Backed by the group she started forming in February 2014, Allen is revving up for a promising music career with Amy & the Engine.

That's a bold statement to make about an indie pop-rock group based in Boston that has yet to release a full-length album. But there are six simple reasons to get behind a 23-year-old go-getter with a rhythm guitar, an athlete's DIY determination and the ability to morph her sweet sister act as a teen into a swinging sextet with a world of influences.

And if that's hard to fathom, meet Amy and prepare to jump on what she calls her "bandwagon," which now includes Australians Sophia Christopher (keyboard, backing vocals) and Marton Bisits (electric guitar), Brazil's Vinny da Silva (guitar), Brooklyn's Shareef Addo (bass) and Peru's Manuel Ruiz (drums).

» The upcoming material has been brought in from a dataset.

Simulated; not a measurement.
{"material": "amorphous SiO₂/largely crystalline HfO₂ with an oxide layer of 50% Sr and 50% Ti", "family": "dipole layers between amorphous silica and largely crystalline hafnia", "design": {"dopant": "Sr", "codopant": "Ti", "share": 50}, "added_cations_1e14_per_cm2": {"Sr": 3.63, "Ti": 3.63}, "method": "Learned potentials made this structure. NEP89 quenched the two films, and PET-MAD relaxed them, and then, with every mass set to 25 u, melted the middle of the stack at 5000 K, held it at 3200 K for 4.5 ps, cooled it to 1400 K in 9 ps and then to 100 K, and relaxed it. r²SCAN at 500 eV (PAW, Γ point, dipole correction) then relaxed it for up to 12 steps, towards 0.12 eV/Å. Atoms tagged 0 stayed where the potentials put them, and those tagged 2 moved as one body. The undoped stacks' and crystalline oxides' values were calculated beforehand in the DFT code, with the same PAW files. A threshold shift is the vacuum step of a blank, which is the same stack with a layer of HfO₂, less this stack's.", "check_against_measurements": "This method missed its check: for six elements, differences between mean shifts were 0.32 V off, where 0.25 was allowed and predicting no change gives 0.44. That supports a large change's direction, and not its size. The other quantities are unchecked. Measured with Sr alone, in other stacks: the most negative of five caps of unknown dose (Kirsch et al., Applied Physics Letters, 2008), whose shifts were 0.25 to 0.6 V in size (Sivasubramani et al., VLSI Symposium 2007). Measured with Ti alone, in other stacks: about +0.25 V for 1 nm of its oxide (Maeng et al., Applied Physics Letters 96, 082905, 2010).", "limits": "There is no silicon channel, gate metal or fixed charge, and the layer was put at the interface by hand. The potentials have no explicit long-range electrostatics. PET-MAD's energies favour large dipoles more than r²SCAN's do, so it probably exaggerates differences between layers. The slab's free faces can set its gap. The melt's height is fixed by an assumed volume for each oxide, which the added thickness mostly repeats.", "note": "This is one small glass. Its step scatters from glass to glass by 0.6 to 1.2 V, depending on the layer, so only the mean of many is a prediction. A state's shares are as the DFT code divides it among the atoms, and another division would give other shares.", "zero_of_the_shifts": "The blank only adds HfO₂ to HfO₂, which should shift nothing, yet its vacuum step lies 0.26 ± 0.05 V from that of the stack with no layer, for an unknown cause. So the zero of these shifts is unsure by about that much, and those from the blank were mostly more negative than the measured ones.", "threshold_shift_of_all_cells_V": {"mean": -0.597, "standard_error": 0.075, "cells": 128, "mean_from_the_stack_with_no_layer": -0.332}, "r2SCAN": {"vacuum_step_hafnia_less_silica_eV": -1.162, "slab_gap_eV": 2.953, "highest_filled_state_shares": {"Si": 0.04, "O": 0.94, "Hf": 0.0, "Ti": 0.0, "Sr": 0.02}, "lowest_empty_state_shares": {"Si": 0.01, "O": 0.2, "Hf": 0.02, "Ti": 0.76, "Sr": 0.01}, "threshold_shift_V": -1.143, "largest_force_left_eV_per_angstrom": 0.033, "dopants": {"Sr": {"effective_coordination_number": 4.68, "oxygen_bond_angstrom": 2.509, "share_of_its_oxygens_on_Si": 0.79, "share_of_its_oxygens_on_Hf": 0.32}, "Ti": {"effective_coordination_number": 4.77, "oxygen_bond_angstrom": 1.882, "share_of_its_oxygens_on_Si": 0.58, "share_of_its_oxygens_on_Hf": 0.53}}, "Si_O_Si_bridges": 39, "oxygens_on_one_Si": 18, "O_O_bonds": 0}, "structure_from_the_learned_potentials": {"cell_angstrom": [10.5, 10.5, 29.0], "elements": "Si O Si Si Si O O Si O O Si O O O O O Si O Si O O O O Si O Si Si O O O O Si O O O Si Si Si O O O Si Si Si Si O Si O O O O O O Si O O Si O O O O O O O O O Si O O Si O O Hf Hf O O O O Hf O Hf O O O O O O O Hf O O O O Hf Hf O O O Hf Hf O O Hf Hf O O O Hf O O O O O O O Hf Hf O Hf O O O O O O O O Hf O Hf O Hf Hf O O Hf O Hf O Hf O Hf Hf O O O O Ti Ti Sr O O Ti O Sr O Ti O O Sr O Sr O O", "tags": "00010100000110000111010101100011010000111011011010101100001101001110101121222121112211121121222212212221221122112221221111221112121121122122111111111111111111111111", "positions_angstrom": [[4.517, 4.554, 6.203], [3.075, 4.313, 6.896], [4.161, 9.939, 6.22], [6.464, 3.755, 15.524], [8.043, 7.101, 6.286], [4.068, 0.94, 10.298], [4.951, 3.144, 5.546], [3.866, 0.668, 8.701], [1.1, 3.578, 8.563], [8.564, 9.489, 8.652], [5.426, 1.963, 6.563], [8.125, 0.837, 10.46], [3.702, 4.33, 13.214], [9.339, 2.092, 8.291], [1.422, 2.11, 6.456], [8.844, 5.83, 5.689], [1.598, 0.598, 7.036], [4.023, 1.59, 12.819], [2.247, 4.314, 12.402], [7.348, 2.754, 11.963], [9.036, 8.365, 6.348], [1.333, 3.91, 13.755], [6.899, 2.22, 7.129], [8.386, 9.352, 15.258], [2.257, 0.732, 8.515], [7.224, 8.225, 12.605], [8.598, 9.804, 10.248], [7.51, 6.721, 7.783], [4.508, 1.939, 7.917], [8.569, 0.456, 6.394], [4.535, 9.502, 15.425], [0.3, 0.298, 12.036], [5.689, 4.797, 7.31], [7.469, 6.587, 12.723], [2.621, 10.382, 6.001], [6.006, 6.187, 8.082], [9.541, 4.578, 6.405], [8.461, 1.982, 6.91], [7.623, 8.798, 11.127], [5.816, 5.949, 9.652], [10.101, 9.694, 10.983], [9.264, 9.726, 7.184], [0.038, 4.173, 14.744], [4.545, 8.385, 14.244], [1.624, 3.633, 7.01], [2.43, 3.038, 11.36], [8.646, 2.196, 11.255], [5.227, 0.574, 5.748], [5.713, 8.741, 13.026], [0.638, 4.596, 6.145], [9.6, 5.239, 13.871], [5.017, 7.252, 7.361], [7.182, 0.264, 19.808], [3.1, 1.538, 11.507], [9.304, 4.631, 8.038], [4.519, 5.859, 5.212], [5.155, 7.275, 5.735], [0.322, 10.137, 7.229], [7.482, 2.95, 16.472], [1.797, 5.656, 11.736], [6.736, 7.377, 5.351], [0.553, 10.058, 13.447], [4.384, 8.617, 5.314], [4.37, 9.854, 7.86], [7.904, 6.557, 15.376], [9.489, 3.362, 10.447], [8.062, 5.72, 14.04], [8.979, 3.137, 5.888], [1.802, 0.528, 11.47], [10.008, 3.449, 8.923], [5.403, 2.68, 14.906], [7.058, 4.44, 14.146], [3.661, 2.93, 22.268], [1.783, 6.893, 19.646], [8.904, 1.519, 21.783], [3.663, 1.557, 23.742], [1.914, 4.048, 21.966], [5.48, 9.992, 18.145], [0.162, 2.933, 22.263], [5.364, 2.52, 18.153], [5.277, 1.098, 19.53], [6.029, 4.953, 16.545], [5.409, 1.519, 21.782], [3.659, 6.817, 23.713], [8.667, 0.183, 17.777], [0.152, 7.939, 20.212], [7.349, 2.774, 19.991], [1.916, 9.304, 21.954], [5.478, 6.796, 19.623], [8.78, 5.033, 18.175], [7.161, 4.378, 23.786], [3.681, 7.698, 20.11], [3.658, 4.375, 23.788], [0.164, 8.188, 22.234], [5.409, 5.526, 23.352], [8.91, 4.045, 21.971], [9.418, 2.555, 17.977], [3.667, 9.614, 23.772], [8.914, 0.263, 23.36], [0.128, 9.408, 17.639], [5.409, 4.045, 21.976], [0.163, 4.378, 23.781], [7.164, 8.184, 22.238], [3.611, 3.696, 18.185], [0.16, 6.817, 23.706], [5.407, 6.772, 21.76], [3.626, 2.606, 20.09], [8.894, 6.604, 19.602], [5.418, 9.302, 21.957], [1.914, 6.777, 21.756], [5.11, 6.978, 14.868], [1.804, 2.709, 18.14], [7.158, 1.56, 23.744], [0.166, 9.615, 23.772], [0.163, 1.559, 23.733], [8.952, 1.376, 19.597], [3.665, 8.185, 22.236], [7.158, 6.818, 23.715], [6.949, 4.143, 18.575], [7.145, 8.107, 20.151], [0.173, 5.518, 19.704], [0.194, 0.812, 16.444], [8.905, 6.774, 21.757], [7.168, 9.614, 23.777], [9.166, 8.138, 18.237], [2.282, 5.302, 18.344], [2.006, 9.564, 16.202], [1.913, 5.526, 23.345], [0.268, 0.189, 19.291], [7.159, 2.931, 22.269], [0.13, 2.712, 20.155], [7.36, 9.232, 18.375], [8.911, 5.525, 23.347], [9.862, 8.961, 15.755], [3.324, 0.221, 18.996], [5.416, 0.263, 23.361], [1.917, 1.521, 21.781], [0.22, 4.16, 18.234], [8.914, 9.302, 21.955], [1.917, 0.263, 23.358], [7.163, 8.809, 16.209], [1.821, 1.434, 19.692], [3.721, 9.263, 17.385], [6.801, 7.096, 18.047], [4.433, 7.434, 17.427], [2.418, 1.56, 14.888], [8.222, 8.906, 13.672], [1.249, 0.228, 15.105], [3.575, 2.945, 14.556], [2.667, 6.262, 15.986], [0.503, 4.778, 16.183], [9.738, 2.799, 14.995], [6.331, 6.927, 16.296], [3.42, 3.888, 16.114], [5.844, 4.704, 11.565], [4.98, 4.97, 18.996], [8.986, 1.73, 16.306], [7.155, 5.517, 20.05], [1.787, 8.202, 18.098], [6.28, 0.931, 13.386], [3.098, 8.081, 13.661], [1.393, 7.864, 12.183], [8.137, 0.478, 15.139], [9.833, 1.566, 12.215]]}, "structure_after_r2SCAN": {"cell_angstrom": [10.5, 10.5, 29.0], "elements": "Si O Si Si Si O O Si O O Si O O O O O Si O Si O O O O Si O Si Si O O O O Si O O O Si Si Si O O O Si Si Si Si O Si O O O O O O Si O O Si O O O O O O O O O Si O O Si O O Hf Hf O O O O Hf O Hf O O O O O O O Hf O O O O Hf Hf O O O Hf Hf O O Hf Hf O O O Hf O O O O O O O Hf Hf O Hf O O O O O O O O Hf O Hf O Hf Hf O O Hf O Hf O Hf O Hf Hf O O O O Ti Ti Sr O O Ti O Sr O Ti O O Sr O Sr O O", "tags": "00010100000110000111010101100011010000111011011010101100001101001110101121222121112211121121222212212221221122112221221111221112121121122122111111111111111111111111", "positions_angstrom": [[4.517, 4.554, 6.203], [3.075, 4.313, 6.896], [4.161, 9.939, 6.22], [6.75, 3.764, 15.323], [8.043, 7.101, 6.286], [4.174, 0.891, 10.265], [4.951, 3.144, 5.546], [3.866, 0.668, 8.701], [1.1, 3.578, 8.563], [8.564, 9.489, 8.652], [5.426, 1.963, 6.563], [8.211, 0.83, 10.472], [3.965, 4.433, 13.025], [9.339, 2.092, 8.291], [1.422, 2.11, 6.456], [8.844, 5.83, 5.689], [1.598, 0.598, 7.036], [4.162, 1.664, 12.732], [2.509, 4.401, 12.229], [7.414, 2.681, 12.001], [9.036, 8.365, 6.348], [1.656, 3.911, 13.6], [6.899, 2.22, 7.129], [8.663, 9.359, 15.07], [2.257, 0.732, 8.515], [7.45, 8.182, 12.47], [8.724, 9.826, 10.219], [7.51, 6.721, 7.783], [4.508, 1.939, 7.917], [8.569, 0.456, 6.394], [4.819, 9.508, 15.172], [0.445, 0.342, 11.953], [5.689, 4.797, 7.31], [7.766, 6.565, 12.565], [2.621, 10.382, 6.001], [6.006, 6.187, 8.082], [9.541, 4.578, 6.405], [8.461, 1.982, 6.91], [7.81, 8.736, 11.0], [5.813, 5.968, 9.642], [10.261, 9.763, 10.872], [9.264, 9.726, 7.184], [0.342, 4.172, 14.574], [4.79, 8.33, 14.051], [1.624, 3.633, 7.01], [2.694, 3.146, 11.169], [8.719, 2.178, 11.281], [5.227, 0.574, 5.748], [5.925, 8.681, 12.83], [0.638, 4.596, 6.145], [9.911, 5.23, 13.697], [5.017, 7.252, 7.361], [7.474, 0.293, 19.59], [3.25, 1.626, 11.423], [9.304, 4.631, 8.038], [4.519, 5.859, 5.212], [5.155, 7.275, 5.735], [0.322, 10.137, 7.229], [7.757, 2.92, 16.243], [1.977, 5.725, 11.602], [6.736, 7.377, 5.351], [0.808, 10.063, 13.31], [4.384, 8.617, 5.314], [4.37, 9.854, 7.86], [8.216, 6.599, 15.192], [9.5, 3.375, 10.446], [8.384, 5.729, 13.88], [8.979, 3.137, 5.888], [1.908, 0.691, 11.369], [10.008, 3.449, 8.923], [5.631, 2.755, 14.713], [7.378, 4.459, 13.981], [3.974, 2.965, 22.025], [2.088, 6.919, 19.416], [9.217, 1.554, 21.54], [3.976, 1.592, 23.499], [2.227, 4.083, 21.723], [5.766, 10.02, 17.929], [0.475, 2.968, 22.02], [5.656, 2.536, 17.906], [5.576, 1.133, 19.291], [6.357, 4.965, 16.356], [5.723, 1.554, 21.539], [3.972, 6.852, 23.47], [8.943, 0.217, 17.564], [0.48, 7.994, 19.954], [7.643, 2.801, 19.76], [2.229, 9.339, 21.711], [5.774, 6.814, 19.404], [9.086, 5.061, 17.96], [7.475, 4.413, 23.544], [3.985, 7.748, 19.859], [3.971, 4.41, 23.545], [0.478, 8.223, 21.991], [5.723, 5.561, 23.109], [9.223, 4.08, 21.728], [9.689, 2.59, 17.765], [3.98, 9.649, 23.529], [9.227, 0.298, 23.117], [0.426, 9.411, 17.44], [5.722, 4.08, 21.733], [0.477, 4.413, 23.538], [7.477, 8.219, 21.995], [3.912, 3.735, 17.964], [0.474, 6.852, 23.463], [5.72, 6.808, 21.517], [3.932, 2.625, 19.852], [9.19, 6.629, 19.372], [5.732, 9.337, 21.714], [2.227, 6.812, 21.513], [5.388, 6.942, 14.669], [2.113, 2.727, 17.902], [7.472, 1.595, 23.5], [0.479, 9.65, 23.529], [0.476, 1.594, 23.49], [9.244, 1.4, 19.368], [3.979, 8.22, 21.993], [7.472, 6.853, 23.472], [7.259, 4.175, 18.35], [7.44, 8.132, 19.918], [0.469, 5.56, 19.496], [0.473, 0.799, 16.279], [9.219, 6.809, 21.514], [7.481, 9.65, 23.534], [9.443, 8.176, 18.03], [2.574, 5.311, 18.158], [2.311, 9.602, 15.99], [2.226, 5.561, 23.102], [0.561, 0.228, 19.06], [7.472, 2.966, 22.026], [0.443, 2.76, 19.908], [7.642, 9.264, 18.158], [9.224, 5.56, 23.104], [10.125, 8.956, 15.579], [3.602, 0.244, 18.748], [5.73, 0.298, 23.118], [2.23, 1.556, 21.538], [0.525, 4.17, 18.056], [9.227, 9.338, 21.712], [2.23, 0.298, 23.115], [7.427, 8.831, 16.011], [2.126, 1.458, 19.453], [4.019, 9.28, 17.168], [7.098, 7.108, 17.838], [4.756, 7.465, 17.181], [2.694, 1.652, 14.84], [8.439, 8.918, 13.501], [1.549, 0.288, 14.935], [3.793, 3.048, 14.387], [2.886, 6.336, 15.773], [0.801, 4.793, 16.0], [10.071, 2.786, 14.812], [6.616, 6.945, 16.102], [3.712, 4.014, 15.922], [6.046, 4.698, 11.555], [5.284, 4.998, 18.772], [9.272, 1.726, 16.111], [7.459, 5.543, 19.826], [2.093, 8.174, 17.821], [6.362, 0.828, 13.388], [3.33, 8.015, 13.506], [1.782, 7.976, 11.828], [8.422, 0.483, 14.944], [9.952, 1.575, 12.187]]}, "run_times": ["melt and quench of 2 cells with the learned potential PET-MAD, 64 runs (164 atoms): 2,207 to 5,026 s each on 4 vCPUs (AMD EPYC, Intel Xeon).", "r²SCAN relaxation, 128 runs (164 atoms): 118 to 1,129 s each on 16 vCPUs (AMD EPYC, Intel Xeon).", "HSE06 single point, 4 runs (164 atoms): 443 to 894 s each on 16 vCPUs (AMD EPYC, Intel Xeon)."]}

Citing demanding but reachable goals (making relatable music "that I think is gonna be good for years to come"), Allen is preparing for the Sept. 22 release of Tandem Mania, her first EP with the Engine. The six tunes she wrote are filled with groovy girl-group melodies, catchy hooks, peppy pop, classic rock muscle and meaningful lyrics as she takes you on her angst-filled roller-coaster ride over the past year.

"I think it kind of comes from a shared thread in a lot of people," Allen said over the phone on Aug. 24 from Boston as she was moving from one empty apartment to another. "There's just this underlying thing in human nature where we all kind of find the need to be with someone and to have shared experiences with someone whether it's just temporarily or searching for someone to be with for life. Even just to work with as a work partner. And for me it's been something I've been conscious of since I was really young. Just this need to want to work with someone, to have something flourish as a duo or as part of something bigger."

The youngest of the three Allen girls started playing guitar at age 9, writing songs at 10 and performing at age 13 with her middle sister billed as Ashley and Amy, who opened in their hometown of Portland, Maine, for a bluegrass band called Jerks of Grass. But good songs, she humbly contends, didn't emerge until "maybe a year" ago, when the kid sister was completing her education at the prestigious Berklee College of Music in Boston.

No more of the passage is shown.